## Activity
Every entry must come back exactly as it was written.

.....

Computed values

rev-vdW-DF2 predicts that LuOBr [P4/nmm] has an average volume per atom of 20 Å³ per atom. As measured, it has a volume of 19.73 Å³/atom (293 K, diffraction). r²SCAN predicts that SrZn₂N₂ [P3̄m1] has a highest principal lattice thermal conductivity (LTC) at 300 K from an r2SCAN phonon BTE calculation of 8.94 W/m-K. Boltzmann equation in r2SCAN+rVV10 gives Cd₅Se₄S [Imm2] a proportion of κ_L due to wave-like phonon tunnelling at 300 K (Boltzmann equation, r2SCAN) of 3.22 %, a max-to-min anisotropy ratio of the phonon thermal conductivity at 300 K from r²SCAN BTE calculations of 1.28, a lowest principal lattice thermal conductivity at 300 K from the phonon Boltzmann equation with r2SCAN force constants of 4.12 W/m-K, an average phonon broadening relative to mode frequency at 300 K from the BTE with the r2SCAN functional of 2.36 % and an average κ_lat (r2SCAN+vdW, 300 K) of 4.79 W/m-K. r2SCAN+rVV10 gives Rb₇O₂Br₃ [I4/mmm] a ΔH_f of -1.6 eV per atom. r²SCAN gives the (001) facet of CuAl₃As₂Te₂ [P4̄m2] a γ_surf of 0.4 J m⁻². r2SCAN+U gives Bi₁₇W₃O₃₄ [P1] (remark: the magnetic order is undecided) a maximum magnetic moment on an individual atom of 0.35 μ_B, a magnetisation μ_0M of 0.01 T and an E(lowest non-FM order) − E(FM) of 0.0 meV per magnetic atom. r2SCAN+DMFT at 600 K with no U on the anions gives NiTi₂O₅ [Cmcm] a photon energy at α = 5 × 10⁴ cm⁻¹ for an insulator in DMFT of 2.9 eV, a solar-weighted absorptance of the 200-nm-thick insulator film from dynamical mean-field theory of 11 %, a DMFT absorption coefficient at 633 nm of 0.0 per μm, a reflectance at a wavelength of 633 nm from dynamical mean-field theory of 17 % and a paramagnetic band gap in the DMFT optical calculation of 2.5 eV. r2SCAN+rVV10 gives Na₃MgHP₂O₈ [P1̄] a magnetization M of 0.0 μB/atom.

Calculated properties

Task: estimate the DFT-r2SCAN result for Fe4CoIr (space group C2/m).
Answer: site moments (Co) 2.01 μB and site moments (Ir) 0.82 μB

Task: estimate the r²SCAN+rVV10 result for Cs2KAlP2 (space group Ibam).
Answer: distance to the next valence band 0.30 eV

.....

## Task answer
Computed values

rev-vdW-DF2 predicts that LuOBr [P4/nmm] has an average volume per atom of 20 Å³ per atom. As measured, it has a volume of 19.73 Å³/atom (293 K, diffraction). r²SCAN predicts that SrZn₂N₂ [P3̄m1] has a highest principal lattice thermal conductivity (LTC) at 300 K from an r2SCAN phonon BTE calculation of 8.94 W/m-K. Boltzmann equation in r2SCAN+rVV10 gives Cd₅Se₄S [Imm2] a proportion of κ_L due to wave-like phonon tunnelling at 300 K (Boltzmann equation, r2SCAN) of 3.22 %, a max-to-min anisotropy ratio of the phonon thermal conductivity at 300 K from r²SCAN BTE calculations of 1.28, a lowest principal lattice thermal conductivity at 300 K from the phonon Boltzmann equation with r2SCAN force constants of 4.12 W/m-K, an average phonon broadening relative to mode frequency at 300 K from the BTE with the r2SCAN functional of 2.36 % and an average κ_lat (r2SCAN+vdW, 300 K) of 4.79 W/m-K. r2SCAN+rVV10 gives Rb₇O₂Br₃ [I4/mmm] a ΔH_f of -1.6 eV per atom. r²SCAN gives the (001) facet of CuAl₃As₂Te₂ [P4̄m2] a γ_surf of 0.4 J m⁻². r2SCAN+U gives Bi₁₇W₃O₃₄ [P1] (remark: the magnetic order is undecided) a maximum magnetic moment on an individual atom of 0.35 μ_B, a magnetisation μ_0M of 0.01 T and an E(lowest non-FM order) − E(FM) of 0.0 meV per magnetic atom. r2SCAN+DMFT at 600 K with no U on the anions gives NiTi₂O₅ [Cmcm] a photon energy at α = 5 × 10⁴ cm⁻¹ for an insulator in DMFT of 2.9 eV, a solar-weighted absorptance of the 200-nm-thick insulator film from dynamical mean-field theory of 11 %, a DMFT absorption coefficient at 633 nm of 0.0 per μm, a reflectance at a wavelength of 633 nm from dynamical mean-field theory of 17 % and a paramagnetic band gap in the DMFT optical calculation of 2.5 eV. r2SCAN+rVV10 gives Na₃MgHP₂O₈ [P1̄] a magnetization M of 0.0 μB/atom.

Calculated properties

Task: estimate the DFT-r2SCAN result for Fe4CoIr (space group C2/m).
Answer: site moments (Co) 2.01 μB and site moments (Ir) 0.82 μB

Task: estimate the r²SCAN+rVV10 result for Cs2KAlP2 (space group Ibam).
Answer: distance to the next valence band 0.30 eV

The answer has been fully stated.